1. Syria comes in from the cold. This has been bandied about for several years now, with America reaching out in 2005 to offer a 'Gaddafi' deal in the hopes that Syria will cease funding of Hezbollah and Hamas, refrain from interfering with Lebanon, and make peace with Israel in exchange for economic aid and access to the global market. Great Britain made a renewed push in November and December of 2008, with hopes that a Golan Heights deal would be the irresistible lure to a reportedly curious President Al-Asad.

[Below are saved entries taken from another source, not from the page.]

Computed values

- Co6 Sc4 Ta1 Ti1 (No. 139): GGA-PBEsol net spin moment 0.21 μ_B/atom
- Ti2Mn2Pt2AlGe (P-4m2): HSE net spin moment 0.12 μ_B/atom
- CrAl2Mo2C5 (R3m): SCAN+rVV10 net spin moment 0.13 μ_B/atom
- Ni2 O6 Sr1 (No. 162): HSE12 net spin moment 0.22 μ_B/atom
- Co7 Ni3 (No. 12): r²SCAN net spin moment 1.48 μ_B/atom
- Cu1 Ni3 (No. 139): GGA-PBEsol net spin moment 0.37 μ_B/atom
- La2NiSe4 (Fmmm): HSE net spin moment 0.00 μ_B/atom
- LaCo2 (Fd-3m), spins ferromagnetic: r²SCAN (remark: doubtful) net spin moment 0.51 μ_B/atom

DFT results

SOGGA11 run on Al2V3Ti5N6 (space group No. 156) finished: density of states within about 0.4 eV of the Fermi level = 0.576 states/eV per atom
HSE03 run on CoRu3Y2Si4 (space group No. 115), neutral yttrium self-interstitial, 30-atom cell finished: density of states within about 0.4 eV of the Fermi level = 0.315 states/eV per atom
PBEsol run on Zr3Rb6S2F16 (space group No. 1), close pair finished: interaction energy of the pair (negative for attraction) = -3.297 eV
r²SCAN+rVV10 run on ordered In0.6Ga0.4P0.2As0.8 (space group No. 8), (010) slab, 8.3 Å film (remark: doubtful: it includes the strain energy of another functional's geometry) finished: surface energy = 0.7 J/m²
r²SCAN+rVV10 run on Cu3YP2 (space group No. 164), (11-20) slab, 7.9 Å film finished: work function = 3.8 eV
WC run on InCuAuHf (space group No. 216), (110) slab, 9.2 Å film finished: density of states within about 0.2 eV of the Fermi level = 0.478 states/eV per atom
LDA run on UPdGa (space group P31m), neutral Pd vacancy (next to 6 Ga and 3 U), 27-atom cell, from the pure elements (remark: doubtful: it includes the strain energy of another functional's geometry) finished: formation energy = 2.2 eV
PET-MAD-S 1.6 (machine-learned potential) run on Al4NPAs2 (space group No. 121) finished: shear modulus (Hill average) = 55.73 GPa, Young's modulus (Hill average) = 140.1 GPa, elastic constant C11 = 146.1 GPa, elastic constant C12 = 68.90 GPa, elastic constant C13 = 71.85 GPa, elastic constant C33 = 145.6 GPa
vdW-DF3-opt1 run on In5PdSc (space group No. 123) finished: density of states within about 0.4 eV of the Fermi level = 0.424 states/eV per atom
r²SCAN+D3(BJ) run on ordered Hf0.6Ti0.4SSe (space group No. 8) finished: volume = 23 Å³ per atom
N12 run on NiBa2Te4O10Cl2 (space group No. 2), neutral tellurium monovacancy (3-fold site), 38-atom cell finished: net spin moment of the cell = 2 μB, largest spin moment on one atom = 0.671 μB
r²SCAN run on NiPt6Co2 (space group No. 69), neutral nickel-on-cobalt antisite defect, 27-atom cell finished: mean outward shift of the defect site's first shell of neighbours = 0.009 Å, largest shift of a host atom = 0.040 Å
r²SCAN+D3(BJ) run on Zn2BeSe2Te (space group No. 156), (11-20) slab, 9.9 Å film finished: ionization potential = 5.8 eV
r²SCAN+SOC run on Sn2SrTe3 (space group No. 12), phosphorus atom occupying a tellurium lattice site (site 1 of 2), 1 in 15 (remark: doubtful: it includes the strain energy of another functional's geometry) finished: substitution energy = 1.4 eV
PBEsol run on NiPt3Fe2 (space group No. 123), (110) slab, 3.8 Å film finished: work function = 5.2 eV
LDA run on Ir9Hf2Sc (space group No. 123) finished: density of states within about 0.4 eV of the Fermi level = 0.861 states/eV per atom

Calculations on InGaP2(110) contacted by tungsten with r2SCAN meta-GGA yield a specific interface energy γi of 1.56 J/m^2.

With r2SCAN+rVV10, we obtain for F-43m GaN(110) on R-3m Bi2Te3(0001) an ideal work of separation (W_sep) of 0.36 J/m^2, a shortest interatomic distance across the interface of 2.98 Å and a potential step due to the interface dipole of 0.44 eV.

With r2SCAN+rVV10, we obtain for yellow thallium iodide (001) grown on cubic lanthanum phosphide (100) an ideal work of separation (W_sep) of 0.56 J/m^2, a shortest interatomic distance across the interface of 3.05 Å and a potential step due to the interface dipole of 0.53 eV.

With r2SCAN with hybrid band edges, we obtain for Ta0.8La0.2O2.3 on top of 4H-SiC (remark: a learned potential made the glass) a valence-edge offset (barrier for holes) of 2.09 eV.

Calculations on the interface of Si0.875Ge0.03125Sn0.09375 with silicon on Si(110) with HSE06 with spin–orbit coupling yield a conduction band offset (second layer relative to the first layer) of 0.145 eV, a valence band offset (first layer relative to the second layer) of 0.451 eV, a calculated band gap Eg of the first layer of 0.527 eV and a calculated band gap Eg of the second layer of 1.123 eV.

Calculations on orthorhombic Ti9Se2(100) grown on rhombohedral KDyS2(0001) with r2SCAN+rVV10 yield a shortest interatomic distance across the interface of 2.47 Å and a potential step due to the interface dipole of 4.16 eV.

With r2SCAN with HSE06 band edges, we obtain for largely disordered AgNi on zirconia, interfacial oxygen 7 nm⁻² (remark: a learned potential made the glass; doubtful) a hole Schottky barrier of 2.245 eV.

With r2SCAN+rVV10 with HSE06 band edges, we obtain for hexagonal silicon nitride (10-10) on a cubic boron arsenide (110) substrate a valence band offset (film relative to the substrate) of -1.16 eV and a conduction band offset (film relative to the substrate) of 2.88 eV.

## AlCu5Co (No. 107), (100) surface plane, 3.9 Å thick layer
DFT-PBEsol results
surface energy: 1.90 J/m2

## NbZr5C5 (No. 12), (100) surface plane, 4.9 Å thick layer
r2SCAN+SOC results
remark: doubtful: it includes the strain energy of another functional's geometry
surface energy: 3.74 J/m2

## MgAg2SiS4 (I-42m), (100) surface, 13.7 Å film
r2SCAN+D3(BJ) results
surface energy: 1.00 J/m2

## hexagonal MgB2, (10-11) surface plane, 12.7 Å thick layer
DFT-HSE06 results
remark: doubtful: it includes the strain energy of another functional's geometry
surface energy: 1.88 J/m2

DFT results

With r²SCAN+U, we obtain for Fe2Ga2La2O13Sr4 (Cmmm) a largest atomic moment of 3.75 μB, a magnetisation of 0.00 T and a lead of parallel spins over the best other order of -12.9 meV per magnetic atom.
With r2SCAN, we obtain for AlFeGa (I4mm) a largest atomic moment of 1.36 μB, a magnetisation of 0.00 T, a size of the spin polarisation at Fermi level of 0.00 % and a lead of parallel spins over the best other order of -140 meV per magnetic atom.
Calculations on AuLaMn2O12Te2 (P-1) with r²SCAN+U yield a largest atomic moment of 3.25 μB, a magnetisation of 0.00 T and a lead of parallel spins over the best other order of -8 meV per magnetic atom.
With r2SCAN, we obtain for F6RbW (R-3) (remark: the magnetic order is undecided) a largest atomic moment of 0.43 μB, a magnetisation of 0.09 T and a lead of parallel spins over the best other order of 0.0 meV per magnetic atom.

Computed values

Within r2SCAN, orthorhombic HfNbO8Ta2 (space group Imm2) is found to have a cell volume per atom of 12 A^3/atom.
{"formula": "a-SiO2 slab with 4.1 surface OH per nm²", "case": "reaction [CHO2]* + HfCl4 → Cl* + [CHO2]HfCl3 at a full inhibitor layer of HCOOH (bound by HCOOH + OH* → CHO2* + H2O; 4.1 per nm²), less one molecule per cell,, supercell area 1.45 nm², p_gas = 10 Pa", "xc": "transition-state theory on rev-vdW-DF2//r2SCAN+rVV10", "remark": "not checked against measurements; an unconfirmed saddle; one patch of a glass that a learned potential made; the slab has a lower form; with estimated vibrations", "log₁₀ of the net reaction rate per surface site (s⁻¹) at 150 °C, side reactions ignored": 0.8, "log₁₀ of the net reaction rate per surface site (s⁻¹) at 250 °C, side reactions ignored": 0.4, "log₁₀ of the net reaction rate per surface site (s⁻¹) at 350 °C, side reactions ignored": 0.3}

r²SCAN shifted to the HSE06 gap gives cubic AlAuLiY (space group F-43m) a direct-transition absorption coefficient α(589 nm) of 56 per μm and a maximum theoretical PV efficiency for a 0.5-micrometer-thick absorber (direct absorption only) of 4.4 %.

r²SCAN shifted to the HSE06 gap predicts that Nd3Cu3Sb4 (space group I-43d) has a direct-transition absorption coefficient α(589 nm) of 62 per μm and a maximum theoretical PV efficiency for a 0.5-micrometer-thick absorber (direct absorption only) of 11.4 %.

* NiMnO2 in Pmma: r2SCAN+U atomic volume 10.1 Å3/atom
Task: estimate the DFT (r2SCAN) result for Si at the Σ3(111)[1-10] coherent twin boundary in fcc Ir (substitutional at Ir site, 3.12 solute atoms/nm²).
Answer: d_min(Si-Ir) 2.66 Å, QTAIM (Bader) atomic charge of the Si solute 1.00 e and grain boundary expansion relative to the clean boundary, measured along the boundary normal -0.03 Å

Calculated properties

## FeNaO₂ [C2/m], +2% biaxial strain in the (001) plane
HSE results
max. atomic spin moment ms: 4.195 μB
experiment: unstrained FeNaO2 (β, Pna21): ordered moment = 4.2 μB (for Fe, 290 K)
Computed values

Q: What does r2SCAN meta-GGA give for orthorhombic LaRhZn [Pnma]?
A: The atomic volume is 20.6 A^3/atom.

Task: estimate the r2SCAN meta-GGA result for orthorhombic Mg<sub>3</sub>Hf<sub>5</sub> [Pmm2].
Answer: atomic volume 22.2 A^3/atom

Q: What does r2SCAN meta-GGA give for orthorhombic LaGd<sub>2</sub>Mg<sub>3</sub>Pd<sub>2</sub>Au [Amm2]?
A: The atomic volume is 23.0 A^3/atom.

Q: What does r2SCAN meta-GGA give for monoclinic MgPdCm<sub>2</sub>O<sub>6</sub> [P2<sub>1</sub>/c]?
A: The atomic volume is 12.0 A^3/atom.

Q: What does r2SCAN meta-GGA give for orthorhombic Mg<sub>3</sub>Rh<sub>2</sub>Au [Cmmm]?
A: The atomic volume is 15.4 A^3/atom.

Q: What does r2SCAN+U give for monoclinic Rb<sub>3</sub>Fe(PO<sub>4</sub>)<sub>2</sub> [C2/m]?
A: The atomic volume is 14.6 A^3/atom.

Q: What does r2SCAN+rVV10 give for tetragonal Sr<sub>8</sub>BiSb<sub>5</sub> [I-4]?
A: The atomic volume is 35.4 A^3/atom.

Task: estimate the r2SCAN+rVV10 result for tetragonal Cs<sub>2</sub>HfBr<sub>4</sub>F<sub>2</sub> [I4/mmm].
Answer: atomic volume 32.3 A^3/atom

Q: What does r2SCAN meta-GGA give for monoclinic Gd<sub>5</sub>O<sub>4</sub>(TeO<sub>3</sub>)<sub>2</sub>Cl<sub>3</sub> [C2/m]?
A: The atomic volume is 17.4 A^3/atom.

Task: estimate the r2SCAN meta-GGA result for MgSiTeO6 [P-31c].
Answer: atomic volume 10.2 A^3/atom

Q: What does r2SCAN meta-GGA give for monoclinic Fe<sub>4</sub>ZnGa<sub>11</sub> [P2/m]?
A: The atomic volume is 15.7 A^3/atom.

Task: estimate the r2SCAN+rVV10 result for orthorhombic Ba<sub>7</sub>Al<sub>4</sub>Bi<sub>9</sub> [Pmmn].
Answer: atomic volume 37.2 A^3/atom

Task: estimate the r2SCAN meta-GGA result for monoclinic Sc<sub>2</sub>SnGe [P2<sub>1</sub>/m].
Answer: atomic volume 21.4 A^3/atom

Task: estimate the r2SCAN+U result for monoclinic CsPu<sub>2</sub>F<sub>8</sub> [C2/m].
Answer: atomic volume 16.4 A^3/atom

Experimentally, NaInP2O7 (P21/c) has a volume of 12.70 Å³/atom (293 K, diffraction).
Q: What does r2SCAN meta-GGA give for NaInP2O7 [C2]?
A: The atomic volume is 12.0 A^3/atom.

Task: estimate the r2SCAN meta-GGA result for tetragonal Ni<sub>9</sub>Al<sub>2</sub>Si [P4/mmm].
Answer: atomic volume 10.8 A^3/atom

Q: What does r2SCAN+rVV10 give for RbAgPu2S4 [Cmcm]?
A: The atomic volume is 25.4 A^3/atom.

Task: estimate the r2SCAN meta-GGA result for rhombohedral Mg<sub>4</sub>MnNb<sub>3</sub>N<sub>8</sub> [R-3m].
Answer: atomic volume 10.4 A^3/atom

Q: What does r2SCAN meta-GGA give for NiPd12Au6 [R-3]?
A: The atomic volume is 15.6 A^3/atom.

Q: What does r2SCAN meta-GGA give for tetragonal RhPaTiO<sub>6</sub> [P4<sub>2</sub>nm]?
A: The atomic volume is 12.1 A^3/atom.

Task: estimate the r2SCAN+rVV10 result for trigonal La<sub>3</sub>SbTe<sub>2</sub> [P-3m1].
Answer: atomic volume 34.1 A^3/atom

Q: What does r2SCAN+rVV10 give for Tl3Sc2CrTe6 [C2/m]?
A: The atomic volume is 30.2 A^3/atom.

Task: estimate the r2SCAN meta-GGA result for monoclinic Cu<sub>5</sub>Au<sub>2</sub>Al<sub>2</sub> [C2/m].
Answer: atomic volume 13.8 A^3/atom

Task: estimate the r2SCAN meta-GGA result for SrNi4Ge4 [I4/m].
Answer: atomic volume 16.5 A^3/atom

This is part one of a three-step path to peace in the Levant. Syria and Iran have kept the Palestinian fire stoked with increasingly powerful weaponry for use against Israel. If Syrian support ends and some arrangement can be worked out with Iran, the table is set for a real solution to the Israel/Palestine question. Luscus is most in favor of a hybrid state (surprisingly similar to that presented by Pres. Gaddafi recently at a teleconference at Georgetown University, his published 'white book', and in an
op-ed for the NYT).

2. Pakistan comes dangerously close to another military coup. Going against conventional wisdom, military intervention in Pakistani politics has generally been a net positive. While I will not dismiss the gross violations of human rights that have occurred in 1958, 1977, and 1999, the military has been a main secular force in promoting stability and limiting corruption. Aside from jailing the Chief Justice of their supreme court, Iftikhan Chaudry, Luscus has been a fan of Musharraf. With the current presidency of "Mr. 10%" Asif Zardari and the rise of the Paksitan Muslim League, several circumstances could arise in which the military might feel necessary to intervene: breakdown in US-Pakistan relations, political and military failures in the North-west Frontier Province and/or Federally-Administered Tribal Areas, or economic collapse. The latter has been stemmed by a $7.6b loan from the IMF, but in this economic climate, who knows if that is enough?

3. Civil war in Sudan. The 2005 peace agreement allows for a popular vote on secession to occur in 2011, but a combination of pressure for action on Darfur, spillover from the Congolese conflict or northern Uganda, and the issue of the
mysterious arms shipment hijacked by Somali pirates from Kenya in September 2008 could lead to preemptive action by Khartoum. However, as President al-Bashir is already under indictment for war crimes, he may be hesitant to engage in further military action. But on the other hand he might feel that he has nothing to lose.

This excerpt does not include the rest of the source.